• TASK OBJECTIVE
The lines to return are the one containing "Answer: DOS near" and all that follow it in the entries below, duplicated exactly and nothing else.

• EXTRACTED ENTRIES
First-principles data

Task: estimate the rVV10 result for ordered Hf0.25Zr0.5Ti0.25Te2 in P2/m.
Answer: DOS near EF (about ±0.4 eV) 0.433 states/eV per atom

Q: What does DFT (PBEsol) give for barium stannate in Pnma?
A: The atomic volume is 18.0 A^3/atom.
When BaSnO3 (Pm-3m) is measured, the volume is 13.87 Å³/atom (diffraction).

• ANSWER FOR THIS EXERCISE
Answer: DOS near EF (about ±0.4 eV) 0.433 states/eV per atom

Q: What does DFT (PBEsol) give for barium stannate in Pnma?
A: The atomic volume is 18.0 A^3/atom.
When BaSnO3 (Pm-3m) is measured, the volume is 13.87 Å³/atom (diffraction).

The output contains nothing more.